There’s no such thing as a truly anti-war film, Francois Truffaut once said. By depicting the adventure and thrill of combat, war movies can’t help but glorify their subject, fueling fantasies of spectacular, heroic violence. It’s a case where the sensational beauty of cinema works against our humanist impulses rather than for them. I’m not a fan of war movies as a general matter of principle. But in recent years, I’ve seen a couple of films with unique approaches to war movies, and that brings humanity back into focus.

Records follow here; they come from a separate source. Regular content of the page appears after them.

A periodic cell (Al52Ga20In20O157SZn20), relaxed in r2SCAN:
270
Lattice="11 0 0 0 11 0 0 0 25.6374" pbc="T T T"
O 7.576 9.488 0.192
O 0.278 9.93 0.24
Ga 8.289 3.751 0.287
In 2.564 3.959 0.464
O 5.674 7.211 0.616
Zn 6.949 0.256 0.659
Zn 3.554 0.53 0.658
Ga 5.685 5.326 1.032
O 8.966 5.345 1.016
In 9.407 9.091 1.036
In 3.557 7.515 1.073
O 1.377 7.728 1.133
O 5.855 3.238 1.155
In 10.942 6.154 1.157
O 3.835 5.386 1.299
O 3.097 2.216 1.596
O 9.068 2.689 1.606
Zn 10.969 2.913 1.634
O 3.31 9.799 1.551
O 0.391 0.99 1.733
Zn 1.438 9.642 1.869
O 0.918 4.49 2.162
O 5.771 0.261 2.291
O 8.763 10.612 2.42
Ga 5.754 2.089 2.52
O 9.616 7.545 2.523
O 6.383 5.628 2.802
Zn 8.407 5.819 2.855
Ga 10.333 0.316 3.06
O 4.243 7.699 3.091
Ga 2.819 2.04 3.385
In 4.213 9.888 3.448
Zn 8.81 2.901 3.51
O 0.347 9.742 3.505
O 1.009 6.723 3.734
O 7.147 2.014 3.752
O 4.577 2.654 3.862
Zn 4.963 4.689 3.882
Ga 1.293 4.872 3.962
Ga 10.684 7.993 3.987
O 2.843 0.368 4.064
In 7.344 10.867 4.091
O 9.316 4.608 4.181
O 1.599 2.998 4.31
Zn 2.828 7.137 4.296
In 5.966 7.342 4.3
O 10.059 1.465 4.473
O 3.188 5.19 4.512
O 5.939 9.409 4.456
O 7.841 6.971 5.045
O 2.853 8.908 5.072
Zn 1.551 10.333 5.067
O 6.291 4.207 5.259
Ga 5.836 2.425 5.388
O 8.699 9.974 5.435
Zn 0.178 2.845 5.671
O 10.566 8.05 5.786
O 6.615 0.865 5.925
O 0.824 4.841 5.885
In 8.185 5.057 5.855
O 4.895 7.008 6.125
In 2.808 4.087 6.346
In 9.697 0.457 6.425
O 4.354 2.525 6.64
Zn 0.255 6.473 6.712
In 8.626 8.206 6.663
O 0.655 10.66 6.726
In 3.683 8.489 6.911
O 1.625 2.452 7.133
O 9.82 2.493 7.081
Zn 3.04 1.164 7.426
O 9.387 6.188 7.383
O 4.108 10.517 7.426
O 1.678 7.661 7.581
In 6.315 10.782 7.665
Zn 5.229 6.112 7.76
O 6.973 8.752 7.853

Marwencol, by Jeff Malmberg, is a striking, unusual documentary about Mark Hogancamp, the victim of a brutal attack who recovers by using dolls and action figures to create a fantasy World War II version of his life. Hogancamp’s world is a highly immersive work of art, fashioned after the mythology of World War II as found in countless war movies. It’s a world of GI heroes and Nazi villains, all completely under his control, and that allows him to dramatize his past traumas and personal demons. Hogancamp’s reenactments reveal something about how war movies take on a life of their own in our imaginations, and how they fuel our need to play out our fantasies of violence. But Hogancamp’s version of the war has a redemptive, reconciling impulse as well. Hogancamp’s war lets German soldiers fraternize with Americans. And women take on prominent roles as warriors who come to his rescue.
A female protagonist helps flip the war movie script in Serge Bozon’s La France. She’s a French villager in World War I who disguises herself as a man and joins a troop of soldiers in order to search for her missing husband. Like Marwencol, La France takes a certain nostalgic comfort in the vintage visuals of war movies. But while most war films fetishize violence as a spectacle, La France fetishizes the feelings of longing and displacement caused by war. These lost soliders are perhaps the most delicate souls to don uniforms and carry guns in movie history. They are united in a profound state of loneliness, which they express in a series of unexpected 60s-style pop tunes. The musical numbers are totally anachronistic, but they fit the film’s lyrical mood and lift it well beyond the realm of realism. One gets the sense that these characters are to Serge Bozon what the dolls are to Mark Hogancamp. In a sense, all war movies amount to directors playing with doll sets. But unlike in most war movies, the soldier dolls in Marwencol and La France are not meant to stage a violent spectacle, but to explore a perilous terrain of complex emotions. Now that is a cause worth fighting for.